The demand for electric vehicles (EVs) and energy storage systems (ESS) in the United States has surged, creating a need for key battery elements like cobalt, nickel, and lithium. However, domestic supplies of these minerals are limited, making it crucial to explore alternative sources such as recycling. A recent MDPI study, by Dr Linda Gaines, and her co authors, Jingyi Zhang, Xin He, Jessey Bouchard and Hans Eric Melin, titled ‘Tracking Flows of End-of-Life Battery Materials and Manufacturing Scrap’ aims to address the challenges of battery recycling and explore its potential in mitigating material shortages. The study highlights the importance of battery recycling and the need for precise definitions and understanding of material flows in recycling processes.
The study compares estimated reserves to the quantities required for EV manufacturing with lithium-ion batteries (LIBs) and reveals that there is insufficient supply of nickel and cobalt to sustain even one year’s domestic auto production. Moreover, there are competing uses for these materials, making the situation more challenging. Although the United States has promising lithium reserves, underinvestment in mining and conversion means that it will take considerable time to fully leverage these resources. Therefore, recycling battery materials becomes crucial as an additional source to reduce reliance on new materials.

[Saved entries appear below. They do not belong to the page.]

Estimates, from a fitted model

Columns: ML-estimated highest optical mode frequency [cm⁻¹]; ML-estimated Debye temperature [K]
Nd5As3O16 = 838 419
In3Nb2Y2Dy3O17 = 805 447
NdFe3Al4O12 = 796 678
AgEu2N = 255 210
ZrGeO6 = 1022 431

A lack of consensus on the definition of battery recycling rates and related concepts has hindered progress in recycling studies. The study aims to address this gap by considering the recovery potential of critical materials from all LIB applications in the United States. Additionally, the research verifies the recycling capacity in North America through announcements and direct communication with companies. Another unique aspect of this study is the differentiation between materials obtained from end-of-life (EOL) sources and production scrap. It emphasises that while scrap plays a role in developing a recycling industry, it does not contribute to the material supply since increased scrap would also lead to increased raw material demand.
According to the study, determining accurate battery recycling rates is challenging due to limited data and the complexity of products. However, several metrics can help evaluate battery recycling effectiveness. The recycling rate can be defined as the mass of recycled material divided by the mass of used material generated in a specific year, expressed as a percentage. Estimating the quantity of recycled material is difficult due to undisclosed processing quantities and inadequate documentation of international shipments. Estimates based on installed capacity data indicate that the U.S. battery recycling rate in 2019 was approximately 54%, including domestic and international processing. However, this may underestimate the actual rate as a significant volume of batteries is exported for reuse before reaching end-of-life. The global recycling rate in 2019 was around 59%, considering imported materials recycled after reuse.
Another approach is examining batteries retained domestically until end-of-life, which would yield a higher recycling rate. Element-specific recycling rates and process efficiencies are important factors, as not all components or elements are equally valuable or recyclable. Different recycling processes for lithium-ion batteries have varying efficiencies, with smelting recovering only 36% of input mass, while leaching and direct recycling offer higher rates.
The growing demand for EVs and ESS in the United States has led to a need for key battery elements that face limited domestic supply. Recycling battery materials emerges as an important solution, but a lack of consensus on recycling rates and related concepts needs to be addressed.
In the study, it states that although “the recycling of LIBs is both important and necessary as it aids in mitigating supply issues… considering the rapid growth in battery demand to fulfill the immediate requirements of transport decarbonization, we still need to find additional ways to supply and use materials more efficiently.”